Did you know that there’s a new Aerosmith album? Well, that’s not really exactly true. There’s a new record with Aerosmith’s name on the album charts, though. Aerosmith canceled their long-delayed farewell tour last year, but singer Steven Tyler and guitarist Joe Perry keep getting back together to do things, including an Ozzy Osbourne tribute at the VMAs, which also featured the young British uncanny-valley rocker Yungblud. Tyler, Perry, and Yungblud also joined forces for the collaborative EP One More Time, and now that EP has put Aerosmith on the very short list of acts with top-10 albums six decades in a row.
Hey, look at that! A completely meaningless chart benchmark! Those are fun! As Billboard notes, the One More Time EP debuts at #9 on the album chart this week, despite not being an album. (One More Time has five songs, and one of them is the “2025 mix” of “Back In The Saddle.”) One More Time is officially the first Aerosmith record in 12 years. Their final studio album Music From Another Dimension! debuted and peaked at #5 in 2012.
Previously, Aerosmith had their first top-10 success when their 1976 album Rocks peaked at #3. Surprisingly, that’s the band’s only top-10 album from the ’70s. (Toys In The Attic and Draw The Line both peaked at #11.) Aerosmith also had one top-10 album in the ’80s; their 1989 comeback LP Pump peaked at #5. Things changed in the Soundscan era. Aerosmith had three top-10 albums in the ’90s and three in the ’00s. Some of those are greatest-hits collections, but they still count.

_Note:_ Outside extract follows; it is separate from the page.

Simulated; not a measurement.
{"material": "amorphous SiO₂/largely crystalline HfO₂ with an oxide layer of Be, at 3.6×10¹⁴ cations/cm²", "family": "thinner and thicker dipole layers between amorphous silica and largely crystalline hafnia", "design": {"dopant": "Be", "codopant": null, "share": 50, "cations": 4}, "added_cations_1e14_per_cm2": {"Be": 3.63}, "method": "Learned potentials made this structure. NEP89 quenched the two films, and PET-MAD relaxed them, and then, with every mass set to 25 u, melted the middle of the stack at 5000 K, held it at 3200 K for 4.5 ps, cooled it to 1400 K in 9 ps and then to 100 K, and relaxed it. r²SCAN at 500 eV (PAW, Γ point, dipole correction) then relaxed it for up to 12 steps, towards 0.12 eV/Å. Atoms tagged 0 stayed where the potentials put them, and those tagged 2 moved as one body. The undoped stacks' and crystalline oxides' values were calculated beforehand in the DFT code, with the same PAW files. A threshold shift is the vacuum step of a blank, which is the same stack with a layer of HfO₂, less this stack's. The blank's layer has as many cations as this one. What HSE06 adds to the blank is taken from a blank with eight. No cell was tested for whether bonds still join the silica to the hafnia.", "check_against_measurements": "At this dose the method failed its check. With La, Al and Y, mean shifts from the blank were 0.165 V off, where predicting no shift gives 0.166, though the three came out in the measured order. From the stack with no layer, which wasn't the check's zero, they were 0.05 V off. The measured values were interpolated or scaled from other doses, and the other elements and quantities are unchecked at this one. No measured shift was compared for Be.", "limits": "There is no silicon channel, gate metal or fixed charge, and the layer was put at the interface by hand. The potentials have no explicit long-range electrostatics. PET-MAD's energies favour large dipoles more than r²SCAN's do, so it probably exaggerates differences between layers. The slab's free faces can set its gap. The melt's height is fixed by an assumed volume for each oxide, which the added thickness mostly repeats.", "note": "This is one small glass. Its step scatters from glass to glass by 0.6 to 1.2 V, depending on the layer, so only the mean of many is a prediction. A state's shares are as the DFT code divides it among the atoms, and another division would give other shares.", "zero_of_the_shifts": "The blank only adds HfO₂ to HfO₂, which should shift nothing, yet its vacuum step lies 0.21 ± 0.05 V from that of the stack with no layer, for an unknown cause. So the zero of these shifts is unsure by about that much, and those from the blank were mostly more negative than the measured ones.", "threshold_shift_of_all_cells_V": {"mean": 0.007, "standard_error": 0.064, "cells": 128, "mean_from_the_stack_with_no_layer": 0.22}, "r2SCAN": {"vacuum_step_hafnia_less_silica_eV": -1.256, "slab_gap_eV": 3.915, "highest_filled_state_shares": {"Si": 0.0, "O": 0.93, "Hf": 0.05, "Be": 0.02}, "lowest_empty_state_shares": {"Si": 0.01, "O": 0.41, "Hf": 0.57, "Be": 0.0}, "threshold_shift_V": -0.908, "largest_force_left_eV_per_angstrom": 0.068, "dopants": {"Be": {"effective_coordination_number": 3.45, "oxygen_bond_angstrom": 1.631, "share_of_its_oxygens_on_Si": 0.29, "share_of_its_oxygens_on_Hf": 0.93}}, "Si_O_Si_bridges": 42, "oxygens_on_one_Si": 12, "O_O_bonds": 0}, "structure_from_the_learned_potentials": {"cell_angstrom": [10.5, 10.5, 27.0], "elements": "Si Si O O Si O Si O O O O O Si O O O Si O O O O Si O O Si O O O O O Si O O O O O O Si O O Si O O O Si O O O O O O Si O Si O O O Si O Si Si O Si Si Si Si Si O Si O Si O O O O Hf O Hf O O Hf O O Hf Hf Hf O Hf Hf O Hf O O O O O O O O Hf Hf O O O Hf Hf O Hf O O O O O Hf O O Hf Hf O O O Hf O O O O O Hf O O O Hf Hf O O O O Hf Hf Hf O O O O O Be Be Be O Be O O", "tags": "11101100101010010100111100111001100011101110011100100000011110100000011022212222111112112111122221212221221222112112221111211121112221221121212111111111", "positions_angstrom": [[9.184, 8.228, 11.584], [8.608, 2.205, 10.852], [9.409, 7.592, 10.096], [8.092, 8.083, 7.771], [0.248, 2.862, 9.114], [7.651, 8.882, 11.631], [3.524, 4.917, 7.797], [3.116, 3.634, 6.852], [1.798, 9.783, 10.209], [4.098, 6.416, 5.305], [2.306, 4.676, 15.466], [0.769, 2.7, 5.876], [1.452, 9.506, 11.769], [2.774, 8.664, 6.275], [2.64, 6.227, 7.438], [7.583, 1.536, 9.782], [5.498, 5.743, 5.937], [0.901, 4.099, 10.005], [1.29, 6.825, 5.349], [4.812, 10.078, 5.869], [3.658, 7.957, 10.068], [2.415, 4.397, 10.508], [9.362, 7.273, 12.896], [4.186, 10.479, 10.842], [6.309, 0.128, 6.063], [5.06, 5.32, 7.444], [7.142, 6.109, 11.296], [4.664, 6.697, 12.164], [3.436, 4.77, 9.336], [6.863, 2.955, 7.506], [2.055, 2.389, 6.832], [5.114, 2.05, 9.199], [2.284, 8.159, 12.245], [10.346, 6.828, 7.69], [1.585, 2.335, 8.39], [8.13, 5.674, 8.784], [3.369, 3.132, 11.001], [6.758, 8.886, 13.004], [5.546, 2.29, 11.873], [6.619, 6.899, 5.881], [3.001, 3.277, 14.903], [10.086, 1.897, 10.219], [2.4, 5.742, 11.393], [3.594, 10.123, 8.304], [2.75, 7.057, 6.044], [8.431, 3.828, 10.703], [5.941, 4.267, 10.104], [6.711, 7.288, 13.565], [6.418, 1.572, 5.304], [9.166, 7.465, 5.449], [5.309, 9.593, 13.098], [3.431, 10.082, 6.698], [10.021, 4.987, 5.939], [7.791, 7.989, 6.164], [2.642, 0.963, 6.334], [6.151, 4.342, 5.33], [6.517, 0.387, 7.648], [3.274, 7.132, 11.449], [10.346, 9.359, 11.831], [3.364, 9.569, 9.798], [4.975, 3.005, 10.5], [9.66, 3.036, 7.859], [7.423, 4.981, 10.155], [9.029, 7.041, 8.61], [10.364, 6.546, 6.079], [6.956, 3.012, 5.873], [6.589, 1.735, 8.534], [8.534, 3.008, 5.477], [9.867, 3.431, 6.284], [8.504, 1.672, 12.371], [6.101, 6.042, 12.581], [7.341, 9.453, 5.611], [5.999, 7.4, 21.69], [8.391, 9.149, 19.683], [3.191, 0.399, 21.638], [5.49, 0.976, 16.063], [5.67, 2.15, 19.879], [9.808, 0.396, 20.168], [5.998, 0.4, 21.69], [3.142, 9.15, 19.681], [0.259, 3.846, 16.046], [10.251, 0.313, 14.438], [1.957, 0.364, 16.964], [2.814, 2.021, 17.703], [1.629, 0.227, 14.894], [7.143, 9.149, 21.268], [9.66, 8.655, 15.831], [8.421, 0.992, 14.241], [4.557, 7.4, 20.163], [1.416, 3.462, 17.562], [3.329, 8.974, 17.318], [5.009, 9.437, 16.076], [3.852, 0.545, 14.585], [5.67, 5.649, 19.878], [3.141, 2.151, 19.681], [0.749, 0.396, 21.694], [3.141, 5.653, 19.681], [1.565, 2.412, 14.918], [8.439, 3.9, 21.642], [8.367, 2.008, 17.496], [1.894, 5.647, 21.268], [5.998, 3.901, 21.692], [0.419, 9.148, 19.88], [3.915, 3.05, 13.61], [7.144, 5.649, 21.268], [1.894, 2.147, 21.268], [2.172, 7.369, 17.382], [7.143, 2.148, 21.269], [0.749, 3.898, 21.696], [3.19, 3.899, 21.636], [6.587, 5.218, 17.37], [4.677, 7.403, 18.022], [8.391, 2.15, 19.684], [3.267, 5.749, 17.25], [2.099, 0.182, 12.748], [3.191, 7.4, 21.639], [9.807, 7.397, 20.168], [4.558, 3.9, 20.164], [2.663, 8.989, 15.267], [9.363, 3.902, 17.84], [9.467, 7.421, 18.131], [4.236, 0.845, 12.599], [0.419, 5.647, 19.882], [6.463, 2.556, 17.182], [3.919, 2.559, 16.092], [9.514, 5.616, 15.723], [0.418, 2.148, 19.883], [8.6, 9.13, 17.393], [4.32, 3.976, 18.08], [9.495, 0.38, 18.045], [0.751, 7.397, 21.693], [1.896, 9.146, 21.267], [9.807, 3.897, 20.169], [9.243, 2.474, 15.674], [8.44, 7.4, 21.643], [8.44, 0.398, 21.641], [7.38, 7.443, 16.526], [8.452, 5.772, 17.558], [4.558, 0.401, 20.165], [8.697, 7.373, 14.765], [5.669, 9.15, 19.878], [7.779, 9.502, 14.107], [8.391, 5.651, 19.683], [4.381, 0.564, 17.975], [7.517, 0.342, 16.435], [4.098, 9.465, 14.819], [5.602, 3.15, 13.383], [5.789, 6.65, 16.872], [4.647, 6.068, 15.982], [5.745, 3.924, 17.422], [6.325, 1.807, 14.353], [6.111, 4.623, 13.274]]}, "structure_after_r2SCAN": {"cell_angstrom": [10.5, 10.5, 27.0], "elements": "Si Si O O Si O Si O O O O O Si O O O Si O O O O Si O O Si O O O O O Si O O O O O O Si O O Si O O O Si O O O O O O Si O Si O O O Si O Si Si O Si Si Si Si Si O Si O Si O O O O Hf O Hf O O Hf O O Hf Hf Hf O Hf Hf O Hf O O O O O O O O Hf Hf O O O Hf Hf O Hf O O O O O Hf O O Hf Hf O O O Hf O O O O O Hf O O O Hf Hf O O O O Hf Hf Hf O O O O O Be Be Be O Be O O", "tags": "11101100101010010100111100111001100011101110011100100000011110100000011022212222111112112111122221212221221222112112221111211121112221221121212111111111", "positions_angstrom": [[9.144, 8.342, 11.52], [8.6, 2.26, 10.833], [9.397, 7.651, 10.068], [8.092, 8.083, 7.771], [0.25, 2.873, 9.104], [7.607, 8.99, 11.578], [3.524, 4.917, 7.797], [3.116, 3.634, 6.852], [1.791, 9.846, 10.17], [4.098, 6.416, 5.305], [2.33, 4.87, 15.296], [0.769, 2.7, 5.876], [1.413, 9.583, 11.721], [2.774, 8.664, 6.275], [2.64, 6.227, 7.438], [7.587, 1.561, 9.774], [5.498, 5.743, 5.937], [0.896, 4.121, 9.986], [1.29, 6.825, 5.349], [4.812, 10.078, 5.869], [3.604, 7.964, 10.053], [2.404, 4.406, 10.503], [9.347, 7.373, 12.806], [4.2, 10.479, 10.832], [6.309, 0.128, 6.063], [5.06, 5.32, 7.444], [7.085, 6.192, 11.239], [4.618, 6.78, 12.17], [3.434, 4.776, 9.337], [6.863, 2.955, 7.506], [2.055, 2.389, 6.832], [5.106, 2.064, 9.168], [2.194, 8.204, 12.199], [10.346, 6.828, 7.69], [1.585, 2.335, 8.39], [8.13, 5.674, 8.784], [3.353, 3.114, 10.958], [6.74, 8.998, 12.972], [5.568, 2.362, 11.806], [6.619, 6.899, 5.881], [3.03, 3.458, 14.78], [10.082, 1.937, 10.223], [2.388, 5.75, 11.393], [3.594, 10.123, 8.304], [2.75, 7.057, 6.044], [8.393, 3.879, 10.72], [5.918, 4.317, 10.044], [6.702, 7.402, 13.512], [6.418, 1.572, 5.304], [9.166, 7.465, 5.449], [5.278, 9.694, 13.134], [3.431, 10.082, 6.698], [10.021, 4.987, 5.939], [7.791, 7.989, 6.164], [2.642, 0.963, 6.334], [6.151, 4.342, 5.33], [6.517, 0.387, 7.648], [3.218, 7.17, 11.448], [10.301, 9.481, 11.759], [3.356, 9.582, 9.794], [4.97, 3.053, 10.44], [9.66, 3.036, 7.859], [7.392, 5.026, 10.145], [9.029, 7.041, 8.61], [10.364, 6.546, 6.079], [6.956, 3.012, 5.873], [6.589, 1.735, 8.534], [8.534, 3.008, 5.477], [9.867, 3.431, 6.284], [8.501, 1.73, 12.34], [6.076, 6.149, 12.551], [7.341, 9.453, 5.611], [6.074, 7.636, 21.556], [8.466, 9.385, 19.549], [3.266, 0.635, 21.504], [5.537, 1.186, 15.967], [5.745, 2.386, 19.745], [9.883, 0.632, 20.034], [6.073, 0.636, 21.556], [3.217, 9.386, 19.547], [0.312, 4.06, 15.915], [10.298, 0.494, 14.379], [2.037, 0.544, 16.876], [2.867, 2.242, 17.579], [1.684, 0.376, 14.823], [7.218, 9.385, 21.134], [9.738, 8.837, 15.714], [8.463, 1.122, 14.217], [4.632, 7.636, 20.029], [1.511, 3.73, 17.435], [3.41, 9.168, 17.172], [5.106, 9.651, 15.966], [3.883, 0.745, 14.498], [5.745, 5.885, 19.744], [3.216, 2.387, 19.547], [0.824, 0.632, 21.56], [3.216, 5.889, 19.547], [1.613, 2.57, 14.838], [8.514, 4.136, 21.508], [8.433, 2.241, 17.378], [1.969, 5.883, 21.134], [6.073, 4.137, 21.558], [0.494, 9.384, 19.746], [3.931, 3.198, 13.49], [7.219, 5.885, 21.134], [1.969, 2.383, 21.134], [2.246, 7.576, 17.264], [7.218, 2.384, 21.135], [0.824, 4.134, 21.562], [3.264, 4.135, 21.502], [6.65, 5.431, 17.224], [4.763, 7.612, 17.889], [8.466, 2.386, 19.55], [3.313, 5.94, 17.117], [2.083, 0.267, 12.676], [3.266, 7.636, 21.505], [9.882, 7.633, 20.034], [4.633, 4.136, 20.03], [2.774, 9.165, 15.145], [9.443, 4.12, 17.725], [9.535, 7.637, 18.0], [4.192, 0.988, 12.515], [0.494, 5.883, 19.748], [6.53, 2.771, 17.066], [3.967, 2.784, 15.975], [9.574, 5.809, 15.612], [0.493, 2.384, 19.749], [8.684, 9.344, 17.269], [4.399, 4.199, 17.946], [9.561, 0.608, 17.911], [0.826, 7.633, 21.559], [1.97, 9.382, 21.133], [9.882, 4.133, 20.035], [9.304, 2.686, 15.562], [8.515, 7.636, 21.509], [8.515, 0.634, 21.507], [7.445, 7.657, 16.421], [8.511, 5.984, 17.445], [4.633, 0.637, 20.031], [8.745, 7.552, 14.679], [5.744, 9.386, 19.744], [7.8, 9.618, 14.038], [8.466, 5.887, 19.549], [4.457, 0.817, 17.849], [7.593, 0.562, 16.299], [4.234, 9.649, 14.663], [5.646, 3.249, 13.327], [5.834, 6.855, 16.752], [4.685, 6.282, 15.849], [5.81, 4.136, 17.269], [6.36, 2.009, 14.27], [6.132, 4.729, 13.234]]}, "run_times": ["melt and quench of 2 cells with the learned potential PET-MAD, 64 runs (152 atoms): 2,042 to 4,110 s each on 4 vCPUs (AMD EPYC, Intel Xeon).", "r²SCAN relaxation, 128 runs (152 atoms): 95 to 919 s each on 16 vCPUs (AMD EPYC, Intel Xeon).", "HSE06 single point, 4 runs (152 atoms): 384 to 696 s each on 16 vCPUs (AMD EPYC, Intel Xeon)."]}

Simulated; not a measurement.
{"formula": "Hg2CdTe3", "space_group": "Cc", "property": "refractive index and optical absorption", "method": {"name": "r²SCAN+rVV10 by independent particles, moved to HSE06's gap, without excitons, local fields, phonons or spin–orbit coupling", "program": "dft"}, "caution": "Some of these results are doubtful; see the notes after them.", "values": {"refractive_index_at_589_nm": null, "onset_of_direct_absorption_at_1_per_μm_eV": null}, "structure": {"cell": {"a": 7.987, "b": 13.836, "c": 7.992, "beta": 109.48}, "sites": [["Hg", "4a", 0, 0.0832, 0], ["Hg", "4a", 0.0005, 0.25, 0.5005], ["Cd", "4a", -0.0003, 0.4166, 0.9997], ["Te", "4a", 0.3745, 0.4165, 0.1249], ["Te", "4a", 0.3755, 0.0829, 0.1256], ["Te", "4a", 0.3757, 0.2498, 0.6253]], "relaxed_in": "r²SCAN+rVV10", "starting_structure": "a calculated one from the Alexandria database"}, "ground_state": {"method": "r²SCAN+rVV10", "program": "dft", "energy_above_hull_meV_per_atom": 4, "magnetic_order": "none"}, "notes_on_the_results": {"notes": ["The unshifted direct gap is under 0.15 eV. The dipoles grow as one over that gap, and a shift doesn't shrink them, so the absorption near the edge can be far too high. So none of the figures in these notes is given as a value.", "Optical spectrum by independent particles, in the DFT code with r²SCAN+rVV10, without excitons, local fields, phonons or spin–orbit coupling. Every transition is moved up by 0.42 eV, which makes the least direct gap 0.48 eV, as in HSE06. That is also its band gap.", "The transition across r²SCAN+rVV10's least direct gap, at Γ, is allowed: its Kane energy 2|p|²/m is 11.40 eV, as a mean over polarisations. That is summed over the 3 transitions within about 0.03 eV of the lowest.", "Averaged over polarisations, absorption reaches 1 per μm (10⁴ cm⁻¹) at 0.50 eV, which is 0.03 eV above the band gap of 0.48 eV, and 10 per μm at 1.88 eV. At 589 nm (2.10 eV) it is 14 per μm.", "Up to 7 eV, the mean ε₂ has peaks of 12 at 2.7 eV, 11 at 4.9 eV and 9.5 at 6.5 eV.", "With the ions held, the mean permittivity is 11.05 in the static limit, for a long-wave index of 3.32 and a birefringence of 0.012. At 589 nm the mean refractive index is 3.58 (3.56 at 4° from a, 3.56 along b and 3.61 nearly perpendicular to the ab plane), with a birefringence of 0.054. That photon's energy lies above the direct gap, so the index there is the real part of a complex one, and can change fast with the wavelength. The mean index rises by 0.4392 from 656 to 486 nm, for an Abbe number of 5.9, which doesn't count, since the crystal absorbs at or near those wavelengths.", "Sunlight (AM1.5G) offers 66.8 mA/cm² above the band gap of 0.48 eV, of which a film 500 nm thick on a mirror, with no reflection at its front, absorbs 65.0. With only the radiative loss of a perfect absorber with that gap, the film's efficiency would be 13.2%.", "The shift exceeds the gap that it corrects, so the strength of the absorption near the edge is uncertain.", "The remaining notes are on the crystal's structure and ground state.", "In r²SCAN+rVV10, a gap as narrow as this crystal's is often half the real one, or less."], "on_the_method": {"known_error": "Our tests don't cover a spectrum that fails its checks."}}, "run_times": {"this_property": ["HSE06 single point (12 atoms, 36 k-points): 26 s on 32 vCPUs (AMD EPYC).", "HSE06 single point with band energies (12 atoms, 36 k-points, bands at 5 k-points): 62 s on 32 vCPUs (Intel Xeon).", "r²SCAN+rVV10 single point with independent-particle optics, 2 runs (12 atoms, 160 k-points): 49 s (1 k-point for the optics, 17 empty bands) and 55 min (72 empty bands) on 16 vCPUs (AMD EPYC).", "Together these used 16 vCPU-hours."]}}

Thanks to the chart debut of the One More Time EP, Aerosmith join the Rolling Stones, their obvious inspirations, as the only bands with at least one top-10 album in six consecutive decades, from the ’70s through to the ’20s. (The Stones also had nine top-10 albums in the ’60s, so their streak is a lot longer.) Three solo acts are also on the six-decade list: Paul McCartney, Bruce Springsteen, and James Taylor.
In other album-chart news, Billboard reports that Taylor Swift’s The Life Of A Showgirl has finally fallen from the #1 spot on this week’s album list. K-pop act Stray Kids debut at #1 with their new record Do It, which has 295,000 album equivalent units. Of that number, 286,000 are actual album sales, thanks in part to seven available CD variants. Beginning with 2022’s Oddinary, Stray Kids have released eight album this decade, and they’ve all debuted at #1. They’re the first group in history to pull off that particular feat. The Wicked: For Good soundtrack debuts at #2, with Swift all the way down at #3.